When we acknowledge those areas of imposed “fasting,” those areas in our world where loss is present, either due to the normal progression of life and death or the result of human actions and inaction, we can together act to transform the “fasting” marked by loss, grief and anger into engagement, interaction and justice.

Could this be what Isaiah is speaking about in today’s Reading (IS 58:1-9A):

This, rather, is the fasting that I wish: releasing those bound unjustly,   untying the thongs of the yoke; Setting free the oppressed,   breaking every yoke; Sharing your bread with the hungry,  sheltering the oppressed and the homeless; Clothing the naked when you see them,   and not turning your back on your own.”

I cannot free myself from grief by myself, any more than someone captured in the injustice of poverty can solely use their own bootstraps to gain financial stability.   The awareness of the brokenness in my life becomes part of the brokenness in everyone’s life and vice versa.  And this shared awareness is precisely the medium within which we can help each other.   This type of “shared fasting” has the power to transform brokenness into healing relationships because this “fasting” is ultimately the experience of abundance.

When we are together, in solidarity with each other, in the many areas of brokenness that exist in our world, God is here!  God’s “fast” is the transformative gift of His son in the Incarnation (which includes self-sacrifice, suffering, death and resurrection) and our gift becomes the continuation of God present in the Body of Christ fully engaged in the healing project of mercy and justice.  It’s never a one-man or one-woman show.  It takes everyone to first recognize that the brokenness is there, then to realize that it is shared, and finally to act in faith that the healing is also shared by our full engagement with each other.

The sacrifice in “fasting” is indeed a shared engagement in the abundance of God’s providence that is always available to us.  Yes, it is good to identify those specific items in our lives that prevent us from “seeing” the brokenness in our world, but already the recognition of the brokenness is a share in the abundance of God’s love and mercy that can, if we allow it, be shared in the community.

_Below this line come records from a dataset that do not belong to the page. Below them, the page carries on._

Relaxed structures: CsCNSe

Films of CsCNSe with (010) faces were cut to different thicknesses. Each has the bulk's composition, and bare surfaces. The in-plane lattice was held at the bulk's, and all atoms relaxed.

CsCNSe (Pnma), relaxed in r2SCAN (VASP):
{"group": "Pnma", "cell": {"a": 8.229, "b": 6.425, "c": 8.571}, "sites": [["C", "4c", 0.1858, 0.25, 0.4432], ["Cs", "4c", 0.1798, 0.25, 0.8861], ["N", "4c", 0.2016, 0.75, 0.0287], ["Se", "4c", 0.02, 0.25, 0.3085]]}

The (010) surface of CsCNSe (Pnma), 6.3 Å film, relaxed in r2SCAN (VASP):
16
Lattice="8.5715 0 0 0 8.2286 0 0 0 16.1739" pbc="T T F"
Se 2.738 0.308 6.31
C 3.927 1.642 6.349
Se 1.548 4.422 6.31
C 0.359 5.757 6.349
N 4.708 2.527 6.409
N 8.15 6.642 6.409
Cs 7.735 1.55 6.634
Cs 5.123 5.664 6.634
Cs 3.449 2.564 9.54
Cs 0.837 6.679 9.54
N 0.422 1.587 9.765
C 8.213 2.472 9.825
N 3.864 5.701 9.765
C 4.644 6.586 9.825
Se 7.023 3.807 9.863
Se 5.834 7.921 9.863

The (010) surface of CsCNSe (Pnma), 6.3 Å film, relaxed in PBEsol (VASP):
16
Lattice="8.4231 0 0 0 8.0844 0 0 0 16.1739" pbc="T T F"
Se 2.663 0.313 6.301
Se 1.549 4.355 6.301
C 3.859 1.643 6.356
N 4.648 2.528 6.43
C 0.353 5.686 6.356
N 7.987 6.57 6.43
Cs 7.613 1.568 6.665
Cs 5.021 5.61 6.665
Cs 3.402 2.475 9.509
Cs 0.81 6.517 9.509
N 0.437 1.514 9.744
N 3.775 5.556 9.744
C 8.07 2.399 9.818
C 4.564 6.441 9.818
Se 6.874 3.73 9.873
Se 5.76 7.772 9.873

The (010) surface of CsCNSe (Pnma), 9.5 Å film, relaxed in r2SCAN (VASP):
24
Lattice="8.5715 0 0 0 8.2286 0 0 0 19.3478" pbc="T T F"
Se 2.736 0.227 6.426
C 3.921 1.567 6.428
N 4.702 2.452 6.449
Se 1.55 4.341 6.426
C 0.364 5.681 6.428
N 8.156 6.567 6.449
Cs 7.733 1.451 6.52
Cs 5.124 5.565 6.52
N 0.236 1.646 9.674
Cs 3.316 2.572 9.674
C 8.074 2.573 9.674
Se 6.917 3.931 9.674
N 4.05 5.76 9.674
Cs 0.969 6.686 9.674
C 4.783 6.687 9.674
Se 5.94 8.046 9.674
Cs 7.733 1.451 12.828
Cs 5.124 5.565 12.828
Se 2.736 0.227 12.921
C 3.921 1.567 12.92
N 4.702 2.452 12.899
Se 1.55 4.341 12.921
C 0.364 5.681 12.92
N 8.156 6.567 12.899

The (010) surface of CsCNSe (Pnma), 9.5 Å film, relaxed in PBEsol (VASP):
24
Lattice="8.4231 0 0 0 8.0844 0 0 0 19.3478" pbc="T T F"
C 3.85 1.546 6.445
N 4.64 2.433 6.449
C 0.361 5.588 6.445
N 7.995 6.475 6.449
Se 2.658 0.209 6.464
Se 1.553 4.251 6.464
Cs 7.608 1.447 6.553
Cs 5.027 5.49 6.553
N 0.232 1.583 9.674
Cs 3.265 2.486 9.674
C 7.916 2.515 9.674
Se 6.753 3.873 9.674
N 3.98 5.625 9.674
Cs 0.947 6.529 9.674
C 4.718 6.558 9.674
Se 5.882 7.915 9.674
Cs 7.608 1.447 12.794
Cs 5.027 5.49 12.794
Se 2.658 0.209 12.884
C 3.85 1.546 12.903
N 4.64 2.433 12.899
Se 1.553 4.251 12.884
C 0.361 5.588 12.903
N 7.995 6.475 12.899

The (010) surface of CsCNSe (Pnma), 9.5 Å film, relaxed in HSE06 (VASP):
24
Lattice="8.6108 0 0 0 8.3277 0 0 0 19.3478" pbc="T T F"
Se 2.84 0.368 6.252
C 4.038 1.701 6.253
N 4.826 2.569 6.274
Se 1.465 4.532 6.252
C 0.268 5.865 6.253
N 8.09 6.733 6.274
Cs 7.855 1.537 6.396
Cs 5.062 5.701 6.396
N 0.31 1.484 9.674
Cs 3.426 2.411 9.674
C 8.173 2.391 9.674
Se 7.005 3.745 9.674
N 3.996 5.648 9.674
Cs 0.879 6.575 9.674
C 4.743 6.555 9.674
Se 5.911 7.909 9.674
Cs 7.855 1.537 12.952
Cs 5.062 5.701 12.952
Se 2.84 0.368 13.096
C 4.038 1.701 13.095
N 4.826 2.569 13.074
Se 1.465 4.532 13.096
C 0.268 5.865 13.095
N 8.09 6.733 13.074

The (010) surface of CsCNSe (Pnma), 12.7 Å film, relaxed in r2SCAN (VASP):
32
Lattice="8.5715 0 0 0 8.2286 0 0 0 22.5217" pbc="T T F"
Se 2.735 0.303 6.364
C 3.921 1.643 6.379
N 4.701 2.529 6.413
Se 1.551 4.418 6.364
C 0.364 5.757 6.379
N 8.156 6.643 6.413
Cs 7.729 1.533 6.529
Cs 5.129 5.647 6.529
Cs 3.315 2.64 9.597
Cs 0.971 6.754 9.597
N 0.241 1.685 9.679
C 8.079 2.612 9.7
Se 6.924 3.974 9.713
N 4.045 5.8 9.679
C 4.778 6.726 9.7
Se 5.933 8.088 9.713
Se 2.638 0.14 12.809
C 3.794 1.502 12.822
N 4.527 2.429 12.842
Se 1.648 4.255 12.809
C 0.492 5.617 12.822
N 8.33 6.543 12.842
Cs 7.601 1.475 12.924
Cs 5.257 5.589 12.924
Cs 3.443 2.582 15.992
Cs 0.843 6.696 15.992
N 0.415 1.585 16.109
C 8.207 2.472 16.143
N 3.87 5.7 16.109
C 4.65 6.586 16.143
Se 7.02 3.811 16.157
Se 5.837 7.925 16.157

The (010) surface of CsCNSe (Pnma), 12.7 Å film, relaxed in PBEsol (VASP):
32
Lattice="8.4231 0 0 0 8.0844 0 0 0 22.5217" pbc="T T F"
Se 2.658 0.284 6.408
C 3.851 1.621 6.409
N 4.64 2.508 6.43
Se 1.553 4.327 6.408
C 0.361 5.663 6.409
N 7.995 6.551 6.43
Cs 7.603 1.527 6.58
Cs 5.032 5.569 6.58
Cs 3.265 2.557 9.602
Cs 0.947 6.599 9.602
N 0.239 1.62 9.686
C 7.923 2.551 9.715
Se 6.762 3.913 9.735
N 3.973 5.663 9.686
C 4.712 6.594 9.715
Se 5.873 7.955 9.735
Se 2.551 0.129 12.786
C 3.711 1.491 12.807
N 4.45 2.422 12.835
Se 1.661 4.172 12.786
C 0.5 5.533 12.807
N 8.184 6.464 12.835
Cs 7.476 1.485 12.92
Cs 5.158 5.527 12.92
Cs 3.392 2.515 15.942
Cs 0.82 6.558 15.942
N 0.428 1.534 16.092
C 8.062 2.421 16.113
Se 6.87 3.758 16.114
N 3.783 5.576 16.092
C 4.572 6.463 16.113
Se 5.765 7.8 16.114

The (010) surface of CsCNSe (Pnma), 12.7 Å film, relaxed in HSE06 (VASP):
32
Lattice="8.6108 0 0 0 8.3277 0 0 0 22.5217" pbc="T T F"
Se 2.82 0.414 6.208
C 4.011 1.753 6.228
Se 1.485 4.578 6.208
C 0.295 5.917 6.228
N 4.793 2.627 6.261
N 8.124 6.791 6.261
Cs 7.831 1.608 6.406
Cs 5.086 5.772 6.406
N 0.27 1.69 9.616
Cs 3.385 2.639 9.553
N 4.036 5.854 9.616
Cs 0.92 6.803 9.553
C 8.144 2.603 9.658
Se 6.989 3.969 9.699
C 4.772 6.767 9.658
Se 5.928 8.133 9.699
Se 2.683 0.195 12.823
Se 1.622 4.359 12.823
C 3.839 1.56 12.864
N 4.575 2.474 12.905
C 0.467 5.724 12.864
N 8.341 6.638 12.905
Cs 7.691 1.525 12.969
Cs 5.225 5.689 12.969
Cs 3.525 2.555 16.115
Cs 0.78 6.719 16.115
N 0.487 1.536 16.261
C 8.316 2.411 16.294
Se 7.126 3.75 16.314
N 3.818 5.7 16.261
C 4.6 6.575 16.294
Se 5.79 7.914 16.314

The (010) surface of CsCNSe (Pnma), 15.9 Å film, relaxed in r2SCAN (VASP):
40
Lattice="8.5715 0 0 0 8.2286 0 0 0 25.6956" pbc="T T F"
Se 2.737 0.248 6.344
C 3.923 1.587 6.341
Se 1.549 4.362 6.344
C 0.362 5.701 6.341
N 4.704 2.472 6.359
N 8.153 6.587 6.359
Cs 7.733 1.473 6.472
Cs 5.125 5.587 6.472
N 0.243 1.645 9.623
Cs 3.317 2.59 9.585
C 8.081 2.571 9.641
N 4.043 5.759 9.623
Cs 0.969 6.705 9.585
C 4.777 6.685 9.641
Se 6.923 3.931 9.654
Se 5.934 8.046 9.654
Se 2.64 0.143 12.848
C 3.795 1.509 12.848
Cs 7.601 1.454 12.848
N 4.529 2.433 12.848
Se 1.645 4.257 12.848
C 0.491 5.623 12.848
Cs 5.257 5.568 12.848
N 8.328 6.547 12.848
Se 6.923 3.931 16.042
Se 5.934 8.046 16.042
N 0.243 1.645 16.072
Cs 3.317 2.59 16.11
C 8.081 2.571 16.055
N 4.043 5.759 16.072
Cs 0.969 6.705 16.11
C 4.777 6.685 16.055
Cs 7.733 1.473 19.224
Cs 5.125 5.587 19.224
N 4.704 2.472 19.337
N 8.153 6.587 19.337
Se 2.737 0.248 19.352
C 3.923 1.587 19.355
Se 1.549 4.362 19.352
C 0.362 5.701 19.355

The (010) surface of CsCNSe (Pnma), 15.9 Å film, relaxed in PBEsol (VASP):
40
Lattice="8.4231 0 0 0 8.0844 0 0 0 25.6956" pbc="T T F"
Se 2.659 0.24 6.411
C 3.85 1.577 6.41
N 4.639 2.464 6.429
Se 1.553 4.282 6.411
C 0.361 5.62 6.41
N 7.995 6.506 6.429
Cs 7.605 1.48 6.55
Cs 5.029 5.522 6.55
Cs 3.263 2.514 9.62
Cs 0.948 6.556 9.62
N 0.241 1.584 9.657
C 7.925 2.515 9.679
Se 6.763 3.875 9.694
N 3.971 5.626 9.657
C 4.71 6.557 9.679
Se 5.872 7.917 9.694
Se 2.554 0.101 12.848
Cs 7.473 1.433 12.848
C 3.712 1.468 12.848
N 4.451 2.398 12.848
Se 1.658 4.143 12.848
C 0.5 5.51 12.848
Cs 5.162 5.475 12.848
N 8.184 6.44 12.848
N 0.241 1.584 16.039
C 7.925 2.515 16.017
Se 6.763 3.875 16.001
N 3.971 5.626 16.039
C 4.71 6.557 16.017
Se 5.872 7.917 16.001
Cs 3.263 2.514 16.075
Cs 0.948 6.556 16.075
Cs 7.605 1.48 19.146
Cs 5.029 5.522 19.146
Se 2.659 0.24 19.285
C 3.85 1.577 19.286
N 4.639 2.464 19.267
Se 1.553 4.282 19.285
C 0.361 5.62 19.286
N 7.995 6.506 19.267

The (010) surface of CsCNSe (Pnma), 15.9 Å film, relaxed in HSE06 (VASP):
40
Lattice="8.6108 0 0 0 8.3277 0 0 0 25.6956" pbc="T T F"
Se 2.829 0.341 6.11
C 4.02 1.679 6.13
Se 1.477 4.505 6.11
C 0.286 5.843 6.13
N 4.803 2.552 6.161
N 8.113 6.716 6.161
Cs 7.837 1.528 6.293
Cs 5.08 5.691 6.293
N 0.274 1.603 9.516
C 8.148 2.517 9.549
Cs 3.39 2.553 9.488
N 4.031 5.767 9.516
Cs 0.916 6.717 9.488
C 4.768 6.681 9.549
Se 6.992 3.882 9.582
Se 5.924 8.045 9.582
Se 2.681 0.195 12.848
Cs 7.679 1.486 12.848
C 3.833 1.567 12.848
N 4.569 2.481 12.848
Se 1.625 4.359 12.848
C 0.473 5.731 12.848
Cs 5.238 5.65 12.848
N 8.348 6.645 12.848
C 8.148 2.517 16.147
Se 6.992 3.882 16.114
C 4.768 6.681 16.147
Se 5.924 8.045 16.114
N 0.274 1.603 16.18
Cs 3.39 2.553 16.207
N 4.031 5.767 16.18
Cs 0.916 6.717 16.207
Cs 7.837 1.528 19.403
Cs 5.08 5.691 19.403
N 4.803 2.552 19.534
N 8.113 6.716 19.534
Se 2.829 0.341 19.585
C 4.02 1.679 19.566
Se 1.477 4.505 19.585
C 0.286 5.843 19.566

Perhaps this is why the Gospel today (MT 9: 14-15) draws up the wedding imagery of “being with the bridegroom” as a contrast (or really a further expansion) of what true “fasting” entails:

‘ “The disciples of John approached Jesus and said, “Why do we and the Pharisees fast much, but your disciples do not fast?” Jesus answered them, “Can the wedding guests mourn as long as the bridegroom is with them?”’

The sacrifice of “fasting” is already an abundance when we realize that God is in our presence – that Jesus is here with us.  This means that when we can open ourselves out beyond our own individual concerns and distractions, we can begin to realize and heal each other’s brokenness.  Isn’t this the Gospel message?  What we think is the scarcity in our own “private” lives takes on a much larger breadth when we see that my hurt is your hurt and sometimes my actions hurt you and yours hurt me.  What starts out as a crescendo of shared hurting can be transformed into a celebration of abundance in healing.

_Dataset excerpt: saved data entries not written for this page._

Relaxed structures from a DFT study of N on O's site in a stack of amorphous Al2O3 between W(110) electrodes with 6.2 more O per nm²

They can include metastable forms and reference structures, such as a clean host or a free molecule. Learned potentials proposed many of the starting structures, and made any amorphous part.

A periodic cell (Al66NO112W80), relaxed in r2SCAN:
259
Lattice="10.3903 0 0 -0.9665 10.9352 0 0.2203 -0.4904 27.9733" pbc="T T T"
W 0.195 5.737 0.016
W 5.221 6.953 0.046
W 5.065 9.601 0.007
W 3.171 2.229 0.13
W 0.552 2.858 0.051
W 5.683 4.154 0.093
W 2.681 7.644 0.083
W 8.98 10.065 2.14
W 4.633 0.476 2.202
W 1.982 1.17 2.228
W 9.678 1.878 2.182
W 7.062 2.519 2.217
W 4.365 3.227 2.237
W 1.704 3.934 2.187
W 9.44 4.612 2.169
W 6.797 5.256 2.194
W 1.47 6.663 2.202
W 9.229 7.338 2.181
W 6.565 7.994 2.152
W 1.242 9.389 2.178
W 6.301 10.715 2.158
W 4.131 5.953 2.259
W 3.896 8.688 2.258
W 0.746 0.149 4.431
W 8.494 0.829 4.431
W 0.507 2.887 4.444
W 8.232 3.574 4.446
W 0.255 5.62 4.429
W 8 6.299 4.419
W 0.013 8.367 4.424
W 7.754 9.036 4.403
W 5.096 9.715 4.437
W 5.82 1.512 4.457
W 3.167 2.186 4.458
W 5.597 4.242 4.468
W 2.925 4.931 4.457
W 5.349 6.968 4.46
W 2.668 7.676 4.462
W 2.43 10.402 4.475
W 9.211 7.337 6.624
W 6.532 8.005 6.631
W 6.302 10.767 6.634
W 4.623 0.497 6.735
W 1.96 1.168 6.748
W 9.683 1.88 6.689
W 7.058 2.55 6.689
W 4.366 3.216 6.699
W 1.687 3.908 6.665
W 9.447 4.61 6.693
W 6.798 5.268 6.747
W 4.122 5.966 6.699
W 1.468 6.636 6.657
W 3.864 8.7 6.703
W 1.242 9.402 6.718
W 8.961 10.101 6.67
W 7.797 9.097 8.74
W 3.151 2.213 8.848
W 2.846 4.883 8.838
W -0.066 8.321 8.759
W 5.264 9.732 8.788
W 8.443 0.979 8.899
W 5.741 1.537 8.924
W 5.61 4.149 8.889
W 0.152 5.719 8.889
W 7.985 6.449 8.89
W 5.319 7.104 8.896
W 2.58 7.68 8.927
W 0.731 0.215 9.027
W 0.496 2.866 8.995
W 8.231 3.674 9.002
W 2.395 10.304 9.11
O 4.448 5.248 10.132
O 1.811 6.058 10.133
O 9.276 9.477 10.188
O 6.769 0.412 10.251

I struggle with this daily but constantly am challenged to share my hurts and concerns, many times by simply listening to and being available to others in their brokenness.  This is a “fasting” of abundance through engagement in mercy that resounds Isaiah’s words loudly:

“Then your light shall break forth like the dawn, and your wound shall quickly be healed”

 Peace

Thomas

The soul is the delicate yet durable cloth  woven and laced together in loving pattern  by the merciful strokes of God’s Passings…
And the sheen of our soul is the ever-glowing  awareness we have of this sacred-stitched fabric.

(originally published March 3, 2017)

1 Comment

  1. Excellent reflection, Thomas. The Isaiah passage speaks loudly and deeply to me, really laying out the true essence of fasting. This will remain with me during the Lenten season.